INDIANAPOLIS - There is a measure of satisfaction to be taken from last night's performance for the Ravens.

Historically, they will not get the tag.

Indianapolis Colts quarterback Peyton Manning failed to break the record for most touchdowns in a season in his team's 20-10 win last night. Manning needed three to break Dan Marino's mark of 48 touchdowns set in 1984, but walked away with just one.

In a solemn Ravens' locker room afterward, members of a secondary that limited Manning to his lowest touchdown output of the season showed no joy.

"We wanted to come out and win, and that was the bottom line," cornerback Chris McAlister said. "It's always nice to stand here after the fact and say 'Yeah we're happy he didn't break the record against us.' But that doesn't matter. I'd rather him break the record and us walk away with a victory."

Manning completed 20 of 33 passes for 249 yards, modest numbers for a player who was on pace to lead the most prolific scoring offense in league history.

What Manning did not do was commit a turnover. The Ravens best chance to create one came on the game's opening drive when Manning marched the Colts to the Ravens 7.

On second down, Manning tried to force a pass in the middle of the field to Marvin Harrison, but hit dime (sixth) defensive back Chad Williams instead.

Williams, though, was unable to hold onto the ball, and the Colts eventually converted a 24-yard field goal.

"We had some good spurts out there tonight," nickel (fifth) back Deion Sanders said. "We let down periodically, but overall I think we played a competitive football game."

After the field goal, the Ravens defense forced punts on five straight series.
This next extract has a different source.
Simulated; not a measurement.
{"formula": "CaCu2SiSe4", "space_group": "I-42m", "property": "band gap under pressure", "method": {"name": "r²SCAN, from cells of slightly less and more volume with the shape and atoms relaxed, at 0 K", "program": "dft", "known_error": "In our tests of r²SCAN on nine mostly stiff crystals without moments, the gap's dE/d ln V was on average 1.0 eV from the measured one and its dE/dP 7 meV per GPa, though a soft crystal's error per GPa can be many times that."}, "notes": ["The remaining notes are on the crystal's structure and ground state.", "r²SCAN puts Cu's and Ag's filled d levels too high, so such a compound's gap is typically 0.6 to 1.1 eV too narrow, and can close."], "values": {"gap_slope_with_pressure_meV_per_GPa": 79.9, "gap_slope_with_log_volume_eV": -3.84, "least_direct_gap_slope_with_log_volume_eV": -4.39, "hydrostatic_bulk_modulus_GPa": 48.0}, "structure": {"cell": {"a": 6.155, "c": 9.747}, "sites": [["Ca", "2a", 0, 0, 0], ["Cu", "4d", 0, 0.5, 0.25], ["Si", "2b", 0, 0, 0.5], ["Se", "8i", 0.2103, 0.2103, 0.3605]], "relaxed_in": "r²SCAN", "starting_structure": "a calculated one from the Alexandria database"}, "ground_state": {"method": "r²SCAN", "program": "dft", "energy_above_hull_meV_per_atom": 64, "band_gap_eV": 1.54, "magnetic_order": "none"}, "notes_on_the_results": {"notes": ["With 2% less and more volume (steps of 0.02 in ln V), and the shape and atoms relaxed, the pressure changes by +0.95 and −0.97 GPa, which is a bulk modulus of 48.0 GPa. Each 1% of volume changes a by −0.06% and c by 1.13%.", "The r²SCAN gap changes by +77 meV when squeezed and by −76 meV when stretched, so dE/d ln V is −3.84 eV and dE/dP is 79.9 meV per GPa.", "The least direct gap changes by +89 meV when squeezed and by −87 meV when stretched, so its dE/d ln V is −4.39 eV and its dE/dP is 91.5 meV per GPa."]}, "run_times": {"this_property": ["r²SCAN relaxation in a fixed cell, 7 runs (8 atoms, 200 k-points): from 17 s (1 step) to 34 s (3 steps) on 4 vCPUs (AMD EPYC), summing to 2.8 min.", "r²SCAN single point with band energies, 3 runs (8 atoms, 75 k-points, bands at 38 k-points): 13 to 18 s each on 4 vCPUs (AMD EPYC), summing to 45 s.", "Together these used 14 vCPU-minutes."]}}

They did so primarily playing with Sanders and Williams in a defensive set that is usually saved for third downs.

While playing with two extra defensive backs in for linebackers usually means trouble against the run, the Colts were not able to take advantage.

Running back Edgerrin James was held to 69 yards on 22 carries, and was largely a non-factor. In fact, on their most important offensive possession of the game, the Colts chose to ride Manning.

Up 10 with 8 1/2 minutes left in the fourth quarter, the Colts called pass plays on six of eight plays rather than playing it safe and running the football.

The Ravens' secondary, which had not been called for any penalties to that point, got whistled for four illegal-contact penalties (including two on one play). They smelled conspiracy.

"That did not make any sense," said Sanders, who was hit with two of the penalties. "We were playing that physical the whole game. The referees do a great job, and I'm not going to criticize them or the job they did, but it's hard to understand on a drive like that with the game on the line, especially when the calls had nothing to do with the play."

Said cornerback Gary Baxter, "I've never seen a game where you have four [illegal contacts] back-to-back. It's almost like you were scratching your head saying, 'Maybe they are putting him down there to get the record.' As a player, we didn't like that, but we just kept fighting. It was a lot of flags thrown, and I don't think that other side got any thrown on defense."

The Ravens held Manning, nonetheless, as they did for all except one play. Marvin Harrison beat McAlister on a post route, which turned the Pro Bowl corner completely around, for a 29-yard touchdown in the third quarter.

"It was a great performance," Sanders said. "I don't know how many yards but I'm sure the performance did not end the way they wanted it to. The balloons didn't drop and nobody showered them with roses because that record was not to be gotten tonight. I promise you that."